Skip to content

Latest commit

 

History

History
172 lines (111 loc) · 4.79 KB

File metadata and controls

172 lines (111 loc) · 4.79 KB

Normalisation

Normalisation is the first step in both template storage and utterance matching. It ensures that superficial textual differences (apostrophe variants, double spaces, case) do not prevent a correct fuzzy match. All normalisation utilities are in nebulento/bracket_expansion.py.


Functions

normalize_utterance(text)

nebulento/bracket_expansion.py:86

Normalise a plain query utterance before matching. Applied to every utterance by IntentContainer._norm().

Steps:

  1. Replace all apostrophe variants with a single space (_drop_apostrophes).
  2. Collapse runs of whitespace to a single space and strip leading/trailing whitespace (_normalize_whitespace).

Does not touch entity placeholder syntax — there are no {...} tokens in a plain utterance.

from nebulento.bracket_expansion import normalize_utterance

normalize_utterance("it's  fine")
# "it s fine"

normalize_utterance("  hello   world  ")
# "hello world"

normalize_example(example)

nebulento/bracket_expansion.py:69

Normalise a training template for storage. Applied to each line before expand_template in add_intent.

○ ○ ○ ○ ○

▶ _GOAL OF THE EXERCISE_: According to the normalisation page, which file contains all of the normalisation utilities?

▶ _DATA SEGMENT_:
○ ○ ○ ○ ○

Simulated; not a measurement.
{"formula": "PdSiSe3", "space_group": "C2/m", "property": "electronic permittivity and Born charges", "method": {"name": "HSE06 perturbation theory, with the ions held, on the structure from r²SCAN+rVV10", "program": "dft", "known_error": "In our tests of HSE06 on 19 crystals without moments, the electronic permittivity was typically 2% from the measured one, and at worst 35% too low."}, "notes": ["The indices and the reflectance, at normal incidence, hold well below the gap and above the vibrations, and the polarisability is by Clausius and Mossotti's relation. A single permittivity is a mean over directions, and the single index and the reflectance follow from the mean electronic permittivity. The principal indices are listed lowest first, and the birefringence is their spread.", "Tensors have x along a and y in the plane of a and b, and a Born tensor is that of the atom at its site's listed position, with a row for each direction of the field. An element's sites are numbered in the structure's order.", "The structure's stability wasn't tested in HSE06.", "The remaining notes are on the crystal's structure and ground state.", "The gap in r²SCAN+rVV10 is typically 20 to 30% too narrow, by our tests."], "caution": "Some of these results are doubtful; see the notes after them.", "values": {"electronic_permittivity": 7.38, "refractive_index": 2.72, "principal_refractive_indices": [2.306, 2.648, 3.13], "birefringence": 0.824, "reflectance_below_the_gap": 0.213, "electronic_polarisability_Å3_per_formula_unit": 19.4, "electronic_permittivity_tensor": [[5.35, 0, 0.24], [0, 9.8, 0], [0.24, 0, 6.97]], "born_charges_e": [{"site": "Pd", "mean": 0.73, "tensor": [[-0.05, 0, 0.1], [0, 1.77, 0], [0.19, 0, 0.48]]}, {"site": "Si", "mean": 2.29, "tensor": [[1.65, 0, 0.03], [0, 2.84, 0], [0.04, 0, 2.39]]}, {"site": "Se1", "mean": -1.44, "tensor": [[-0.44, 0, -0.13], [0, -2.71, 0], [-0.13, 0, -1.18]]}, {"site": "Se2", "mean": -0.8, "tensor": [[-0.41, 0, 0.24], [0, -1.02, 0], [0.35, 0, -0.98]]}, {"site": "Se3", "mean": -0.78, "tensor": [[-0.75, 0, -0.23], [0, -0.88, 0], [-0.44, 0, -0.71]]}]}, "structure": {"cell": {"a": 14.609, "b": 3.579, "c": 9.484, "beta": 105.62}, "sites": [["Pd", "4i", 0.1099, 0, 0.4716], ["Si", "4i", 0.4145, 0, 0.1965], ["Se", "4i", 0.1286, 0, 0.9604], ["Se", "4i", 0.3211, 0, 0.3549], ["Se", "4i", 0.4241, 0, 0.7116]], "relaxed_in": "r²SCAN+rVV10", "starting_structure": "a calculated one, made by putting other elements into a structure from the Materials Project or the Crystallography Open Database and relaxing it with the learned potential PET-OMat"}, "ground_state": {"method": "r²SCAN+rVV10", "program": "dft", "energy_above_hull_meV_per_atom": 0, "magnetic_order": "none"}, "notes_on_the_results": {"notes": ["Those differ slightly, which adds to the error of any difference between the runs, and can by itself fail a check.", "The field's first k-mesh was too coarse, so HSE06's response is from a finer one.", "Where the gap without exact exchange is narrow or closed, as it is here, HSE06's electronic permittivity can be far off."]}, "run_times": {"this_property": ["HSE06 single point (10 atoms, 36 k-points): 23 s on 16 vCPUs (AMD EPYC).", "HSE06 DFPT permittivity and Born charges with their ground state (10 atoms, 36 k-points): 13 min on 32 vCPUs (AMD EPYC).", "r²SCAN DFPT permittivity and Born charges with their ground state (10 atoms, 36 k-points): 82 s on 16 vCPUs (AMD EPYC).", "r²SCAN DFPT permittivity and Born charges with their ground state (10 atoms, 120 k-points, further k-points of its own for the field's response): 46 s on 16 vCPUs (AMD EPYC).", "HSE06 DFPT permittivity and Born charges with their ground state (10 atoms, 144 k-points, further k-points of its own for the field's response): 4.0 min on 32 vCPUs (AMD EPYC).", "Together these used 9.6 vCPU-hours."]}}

○ ○ ○ ○ ○

▶ _EXPECTED ANSWER_: nebulento/bracket_expansion.py